HIGH ALTITUDE FLIGHT SUIT BAKLAN

Prior to space flights, high-altitude flights were developed using experimental airplanes that brushed the stratosphere, notably military flights, including spy planes. Given the enormous altitudes at which they flew, pressure maintenance suits were created as precursors to modern astronaut suits. The Baklan suit, for instance, closely resembles the suit worn by Austrian adventurer Felix Baumgartner, the current parachute jump record holder. Despite aesthetic differences, their construction principles are quite similar.


The Baklan full-pressure suit was developed by Zvezda for the crew of high-altitude strategic aviation aircraft starting in 1970. The Strizh, derived from the Baklan suit, is a space suit initially developed for the crew of the Russian Buran space shuttle and resembles the Sokol space suit worn by Soyuz crew members. It was designed to protect cosmonauts during a potential ejection from the spacecraft at altitudes of up to 30 km and speeds of up to Mach 3.

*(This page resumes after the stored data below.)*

Machine-learning estimates for known or invented materials (not first-principles results).

1. MoS2 (P63/mmc), W on Mo's site, in the growth that favours it most: ML-r2SCAN+rVV10 with HSE06 band edges (remark: further charges may be stable) formation energy ΔE_f with the Fermi level at the center of the bandgap 0.00 eV
2. wurtz-stannite Cu2MgS4Si, Co_Mg, at the chemical potential limit most favorable to the defect: ML-r2SCAN with HSE06 band edges (remark: further charges may be stable) formation energy ΔE_f with the Fermi level at the center of the bandgap 0.16 eV
3. tetragonal AsBaFMg (P4/nmm, no. 129), Sb_Mg, at the chemical potential limit most favorable to the defect: ML-r2SCAN with HSE06 band edges (remark: further charges may be stable) formation energy ΔE_f with the Fermi level at the center of the bandgap 1.39 eV
4. orthorhombic AsAuK2 (Cmcm, no. 63), Vac_As, at the chemical potential limit most favorable to the defect: ML-r2SCAN+rVV10 with HSE06 band edges (remark: further charges may be stable) formation energy ΔE_f with the Fermi level at the center of the bandgap 0.87 eV
5. monoclinic calcium scandate (CaSc2O4) (P21/m, no. 11), Pb_O, at the chemical potential limit most favorable to the defect: ML-r2SCAN with HSE06 band edges (remark: further charges may be stable) formation energy ΔE_f with the Fermi level at the center of the bandgap 4.10 eV
6. tetragonal zinc germanium phosphide (ZnGeP2) (I-42d, no. 122), Si_P: an ML model of the study of a defect (r2SCAN, against HSE06's band edges) (remark: further charges may be stable) ΔE_f of the defect at midgap under optimal growth conditions for its formation 1.14 eV
7. ordered In$_{0.5}$Al$_{0.5}$Sb (P$\bar{4}$m2), dysprosium dopant on an indium site, in the growth that favours it most: ML-r2SCAN+rVV10 with HSE06 band edges (remark: further charges may be stable) formation energy ΔE_f with the Fermi level at the center of the bandgap 1.92 eV
8. trigonal BGaOS (P31m, no. 157), Li_S, at the chemical potential limit most favorable to the defect: ML-r2SCAN with HSE06 band edges (remark: further charges may be stable) formation energy ΔE_f with the Fermi level at the center of the bandgap 2.19 eV
9. monoclinic As4Ba3In2 (C2/c, no. 15), As_In, at the chemical potential limit most favorable to the defect: ML-r2SCAN+rVV10 with HSE06 band edges (remark: further charges may be stable) formation energy ΔE_f with the Fermi level at the center of the bandgap 0.97 eV
10. monoclinic GeHo2O5 (C2/c, no. 15), Zr_Ho, at the chemical potential limit most favorable to the defect: ML-r2SCAN with HSE06 band edges (remark: further charges may be stable) formation energy ΔE_f with the Fermi level at the center of the bandgap -0.24 eV
11. InGa2AgTeS4 (P4nc), Ag on Ga's site, in the growth that favours it most: ML-r2SCAN+rVV10 with HSE06 band edges (remark: further charges may be stable) formation energy ΔE_f with the Fermi level at the center of the bandgap 1.15 eV
12. orthorhombic Al2O4Sn (Ama2, no. 40), Vac_O, at the chemical potential limit most favorable to the defect: ML-r2SCAN with HSE06 band edges (remark: further charges may be stable) formation energy ΔE_f with the Fermi level at the center of the bandgap 2.39 eV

Estimates, from a fitted model

Columns: ML-estimated band gap E_g [eV]; ML-estimated static dielectric constant; ML-estimated modulus of elasticity [GPa]; ML-estimated melting point T_m [K]
NiH12Br1.94Cl0.06O6 (C2/m) = 4.38 5.3 29.7 551
MgHfO3 = 6.42 16 252 2440
TbV2BO8 = 3.24 10 126 1604
SmMg2NbO6 (C2/m) = 4.08 20 199 2061
NaRuO3 = 0.15 32 146 1344
Cu0.735Ga0.568Al0.142Ge0.285S2 = 2.21 9 80 1269
AuBr2O3RbZn2 = 3.34 6.5 30.9 976
BaBiBrO2 = 3.48 14 49.5 1325
Ba2BYSe5 = 2.23 14 51 1468
Ca2.55Sr0.45In3N5 = 1.82 20 148 1620
Ag2.9N0.1AsO4 = 1.79 9 35.3 970
ZnGa2Te3O = 1.64 11 53 1128
NbAgSe1.9S0.1O7 = 3.07 26 83 974
EuGe4Ir2In2Rh2 = 0.27 32 155 1499
EuYSb2O8 = 3.63 13 167 1874
BaGa2Se2S2 = 3.51 9 51 1347
ErIr4In2Sn4 = 0.32 25 149 1666
Ho0.25Nd0.75VO4 = 3.52 12 120 1965
LiTl2IBr2 = 2.94 20 18.8 621
Ru0.9S1.9Br0.1 = 1.30 16 256 1694
In1.6Fe0.4O3 = 2.49 14 183 1942
Tl2.8Ba2Cu0.2O6 = 1.75 20 82 1401
Sr9Dy2C4Cl8 = 0.93 13 59 1423
Sr2Cd3Sn2SeS8 = 2.41 12 48.3 1215
Na2CdSiS4 = 3.31 9 35.5 1158
W0.97Mo0.03S2 = 2.07 11 103 1668
Sr3MnMgO6 = 2.46 13 183 2001
SrPbN2 = 0.98 22 116 1314
Sr6CrB2O12 = 2.50 12 86 1682
CsErSiO4 = 6.58 10 103 1814
Cd0.42Ca0.58O (Fm-3m) = 3.61 14 161 2060
TmAs5S14 (C2/c) = 2.16 10 24.8 657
Crystal & Symmetry & System & Method & Remark & Result \\
\hline
dashkovaite (magnesium formate dihydrate) & - & - & ML-r2SCAN+rVV10 & - & CBM effective mass 5 m_0 \\
monoclinic Mg2BeS3 & Pm & - & ML-DFT-r2SCAN & - & predicted bandgap energy 4.1 eV \\
ZnTe/InxGa1−xP (x = 0.375) interface, pseudomorphic on GaSb(110) & - & - & ML-HSE06 with spin–orbit coupling & this method failed a lab check & conduction band offset of In0.375Ga0.625P with respect to ZnTe -1.3 eV \\
cubic Th4GeP3 & Pm-3m & - & ML-r2SCAN+rVV10 & - & formation enthalpy -1.5 eV/atom \\
tetragonal PdCu3Au4 & P4/mmm & (1 0 4) slab & ML-DFT-r2SCAN & - & work function 5.0 eV \\
monoclinic Sr3IrO6 & P21/c & - & ML-DFT-HSE06 & - & high-frequency dielectric constant 4.6 \\
monoclinic Na(C8H6ON4Te)(PF6) & Cm & - & ML-DFT-HSE06 & - & predicted bandgap energy 2.8 eV \\
olivine-type LiScSiO4 & - & (1 2 1) slab & ML-DFT-r2SCAN & - & E_vac − E_VBM 6.7 eV \\
monoclinic LaTa3O9 & P21/m & (1 0 -2) slab & ML-RPBE & - & RPBE adsorption energy of OH 1.8 eV \\
orthorhombic NaZnAlF6 & Pnma & - & ML-DFT-r2SCAN & - & electronic dielectric permittivity εel (r2SCAN meta-GGA) 2.0 \\
interface between crystalline Hf3AlC4 and amorphous Al2O3 & - & - & ML-DFT-r2SCAN & a learned potential made the glass & work of separation W_sep without relaxation 3.0 J m-2 \\
PbSnxTi1−xO3 (x = 0.5)/SrSnO3 interface, pseudomorphic on NaTa0.5Sb0.5O3(001) & - & - & an ML model of a dielectric-dependent hybrid with spin–orbit coupling & this method failed a lab check & conduction band offset of SrSnO3 with respect to PbSn0.5Ti0.5O3 0.1 eV \\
ML-DFT-r2SCAN gives Al<sub>8</sub>Ga<sub>8</sub>Mg<sub>7</sub>MnO<sub>32</sub> [C2] a predicted band gap of 2.0 eV.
At the ML-r2SCAN level, a-FeCo (atomic ratio Fe:Co = 55:45) (remark: a learned potential made the glass) shows a density (d) of 8.15 g/cc.

At the ML-r2SCAN+rVV10 level, amorphous Sb55Sn35Zn10 oxide (remark: a learned potential made the glass) shows a density (d) of 6.12 g/cc.

According to ML-r2SCAN, a-NiSi (atomic ratio Ni:Si = 81:19) (remark: a learned potential made the glass) has a density (d) of 8.16 g/cc.

At the ML-r2SCAN+rVV10 level, melt-quenched amorphous Ga–Mg–O (27.2 at.% Ga, 16 at.% Mg and 56.8 at.% O) (remark: a learned potential made the glass) shows a density (d) of 4.50 g/cc.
formula & space group & theory & bulk modulus B [GPa] \\
\hline
Y3ScO6 & R-3 & ML-DFT (r2SCAN) & 155 \\
NaTiCo9Ni5Ge & I4/mcm & ML-DFT (r2SCAN) & 150 \\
Estimates from a network trained on simulations

Formula	Symmetry	Theory	Effective mass of a hole (m*$_h$) [m_0]
Cs2CuBr4	P3c1	ML-r²SCAN+U+rVV10	3.17
orthorhombic In$_2$BrCl	Pmc2$_1$	ML-r²SCAN+rVV10	0.46
monoclinic Y$_3$Rb$_2$IO$_6$	C2/m	ML-r²SCAN	1.88
C8H14S4	P-1	ML-r²SCAN+rVV10	4.8
Mg3CdO4	C2	ML-r²SCAN	1.96
triclinic GaGe$_2$SbTe$_6$	P1	ML-r²SCAN+rVV10	0.59
C7H10BrNO4S	P-1	ML-r²SCAN+rVV10	8.3
tetragonal LiNdCl$_4$	I4$_1$/a	ML-r²SCAN+rVV10	2.99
Predictions of a model fitted to DFT for known or invented materials (not simulated directly).

1. hexagonal Ru7B3(0001)/cubic strontium titanate (100) stack: ML-r2SCAN+rVV10 with HSE06 band edges (remark: this method failed a lab check) Schottky barrier height for electrons 0.55 eV
2. orthorhombic hafnium monosilicide (210)/cubic gallium arsenide (110) stack: ML-r2SCAN+rVV10 with HSE06 band edges (remark: this method failed a lab check) Schottky barrier height for electrons 0.64 eV
3. bct indium(110)/tetragonal lead titanate (100) stack: ML-r2SCAN+rVV10 with HSE06 band edges (remark: this method failed a lab check) Schottky barrier height for electrons 0.47 eV
4. P4/mmm FePt(001) on P4/nbm BaAl2Te4(100): ML-r2SCAN+rVV10 with HSE06 band edges (remark: this method failed a lab check) Schottky barrier height for electrons 0.71 eV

Learned estimates of DFT results.

crystal  theory  remark  ΦBn [eV]
cubic PrH2(111) on top of cubic SrS(100)  ML-r2SCAN+rVV10 with HSE06 band edges  this method failed a lab check; 4f levels left out  0.33
tetragonal Mn3Ga(001) on top of hexagonal GaN(11-20)  ML-r2SCAN+rVV10 with HSE06 band edges  this method failed a lab check  1.05
Pm-3n W(110) on F-43m ScTeSb(110)  ML-r2SCAN+rVV10 with HSE06 band edges  this method failed a lab check  0.46
Cmcm CaAg(001) on F-43m TaRuSb(110)  ML-r2SCAN+rVV10 with HSE06 band edges  this method failed a lab check  0.65
Fm-3m Cu(100) on Pnma InSbS3(001)  ML-r2SCAN+rVV10 with HSE06 band edges  this method failed a lab check  0.35
tetragonal Ni3P(110) on top of monoclinic Ta2O5(100)  ML-r2SCAN+rVV10 with HSE06 band edges  this method failed a lab check  0.67
cubic Na(110) on top of orthorhombic Ca3Ti2O7(100)  ML-r2SCAN+rVV10 with HSE06 band edges  this method failed a lab check  0.42
orthorhombic CrB(010) on top of orthorhombic Bi2GeO5(100)  ML-r2SCAN+rVV10 with HSE06 band edges  this method failed a lab check  0.99
P6/mmm TaB2(0001) on Pnma SnSe(100)  ML-r2SCAN+rVV10 with HSE06 band edges  this method failed a lab check  0.06
orthorhombic TiGe2(010) on top of rhombohedral RbDyS2(0001)  ML-r2SCAN+rVV10 with HSE06 band edges  this method failed a lab check; 4f levels left out  2.90
cubic CoSi(110) on top of cubic Na2O(110)  ML-r2SCAN+rVV10 with HSE06 band edges  this method failed a lab check  0.25
hexagonal Er(10-10) on top of orthorhombic GeAsSe(001)  ML-r2SCAN+rVV10 with HSE06 band edges  this method failed a lab check; 4f levels left out  1.32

# Machine-learning estimates

When YVO$_{4}$(100) covered by Cd(0001) is calculated with ML-r2SCAN+rVV10 with HSE06 band edges, the Schottky barrier height for electrons is 0.25 eV.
Estimates, from a fitted model

Each compound, then its ML-estimated dielectric constant
Hf3GeO8: 18.9
Sr5Nb3TaO15: 39.7
BaCu3Ti4O12 (Im-3): 121
Li3VH6O7: 5.7
PbMn0.78Te0.22O3: 45.3
aluminum tin oxide (AlSnO3): 9.2
SrB2CuO5: 7.3
sodium tantalum zinc oxide (NaTaZnO4): 14.0
lithium vanadium cadmium sulfide (LiVCdS4): 9.2
Ba3P3N7 (P2/c): 13.3
europium manganese cobalt oxide (Eu2MnCoO6): 18.7
Mg3Nb2ZnO9 (P-3m1): 15.7
Cu3Se2I2O6: 7.8
strontium indium nitride (Sr3In2N4): 17.8
rubidium lutetium manganese hydride (RbLu3MnH12): 10.2
barium tin oxide (BaSn2O6): 11.3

compound; method; remark; work of separation [J/m²]
trigonal TiS2(0001) deposited on tetragonal TeO2(100); ML-r2SCAN+rVV10; this method failed a lab check; 0.21
Im-3m Na(100) on Pm-3n Cr3Si(111); ML-r2SCAN+rVV10; this method failed a lab check; 1.44
P4/mmm FePd(001) on Fddd TiSi2(001); ML-r2SCAN+rVV10; this method failed a lab check; 4.30
Fm-3m Au(110) on P6222 CrSi2(10-10); ML-r2SCAN+rVV10; this method failed a lab check; 3.00
Pm-3m Pd3Sn(110) on P-6m2 WC(10-10), fit 2; ML-r2SCAN+rVV10; this method failed a lab check; 3.55
antifluorite K2S(110) deposited on rhombohedral Bi2Se3(0001); ML-r2SCAN+rVV10; this method failed a lab check; 0.33
Pca21 CoAsS(010) on Pm-3m PbTiO3(100); ML-r2SCAN+rVV10; this method failed a lab check; 0.69
hexagonal LiPd(10-10) deposited on cubic Si(111), lattice match 2; ML-r2SCAN+rVV10; this method failed a lab check; 3.27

According to ML-r2SCAN, Co3Sn2Sb2 (space group C2/m) has a B/G of 1.8.
According to ML-r2SCAN+rVV10, HgLaCuTe3 (space group Pnma) has a B/G of 2.3.
According to ML-r2SCAN, Ga₄Hf₃Zn (space group R3̄m) has a B/G of 1.9.
At the ML-r2SCAN level, Ag₄Zn₄Mg₂Y₅Tb (space group P4/mmm) shows a B/G of 2.3.
According to ML-r2SCAN, AgPd₂H₂ (space group I4/mmm) has a B/G of 3.7.
According to ML-r2SCAN, Al₂LiZr₃Hf₃ (space group P6̄2m) has a B/G of 1.7.
According to ML-r2SCAN, Ti3CrCoC5 (space group Immm) has a B/G of 1.4.
According to ML-r2SCAN+rVV10, bismuth telluride chloride (space group P6₃mc) has a B/G of 1.9.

Crystal & Symmetry & System & Functional & Remark & Valence band maximum below the vacuum level [eV] \\
\hline
(10-11) NiZrBr6 surface & P-31c & - & ML-r²SCAN+rVV10 & - & 7.03 \\
(110) Ho3AlO6 surface & Cmc2_1 & - & ML-r²SCAN+rVV10 & 4f levels left out & 5.54 \\
Rb6LaSb3 & Immm & (101) surface & ML-r2SCAN & - & 2.15 \\
K3NbO4 & C2/m & (010) surface & ML-r²SCAN+rVV10 & - & 4.07 \\
ZnPdP4O12 & P-31m & (0001) surface & ML-r2SCAN & - & 7.09 \\
(010) olivine-type LiScSiO4 surface & - & - & ML-r2SCAN & - & 6.68 \\
(100) Ag2AlBS4 surface & I-4 & - & ML-r2SCAN & - & 5.90 \\
(321) RbSr2GeO4F surface & I4/mcm & - & ML-r2SCAN & - & 4.78 \\
(010) MnSnO4 surface & Pmn2_1 & - & ML-r²SCAN+U & - & 7.75 \\
(010) CaAcO2Br surface & Cmcm & - & ML-r2SCAN & - & 6.19 \\
(101) KVN2 surface & I-42d & - & ML-r2SCAN & - & 3.06 \\
(01-12) Ge3B7As3N7 surface & P-3 & - & ML-r2SCAN & - & 5.02 \\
body-centered cubic Nb, dilute solid solution of barium by ML-r2SCAN meta-GGA → heat of solution from its element 4.0 eV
Values estimated by a neural network for known or invented materials (not first-principles results):

[ML-r2SCAN+rVV10] C18H30I24Zn3 [C2]: hole mass = 2.88 mₑ
[ML-r2SCAN+U] BaV2O2(BO3) [Pbam]: hole mass = 6.9 mₑ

Mach 3 is a dimensionless quantity representing the ratio of flow velocity past a boundary to the local speed of sound, defined by the equation M = u/c where:


• “M” is the Mach number,
• “u” is the local flow velocity relative to the boundaries (either internal, such as an object immersed in the flow, or external, like a channel), and
• “c” is the speed of sound in the medium.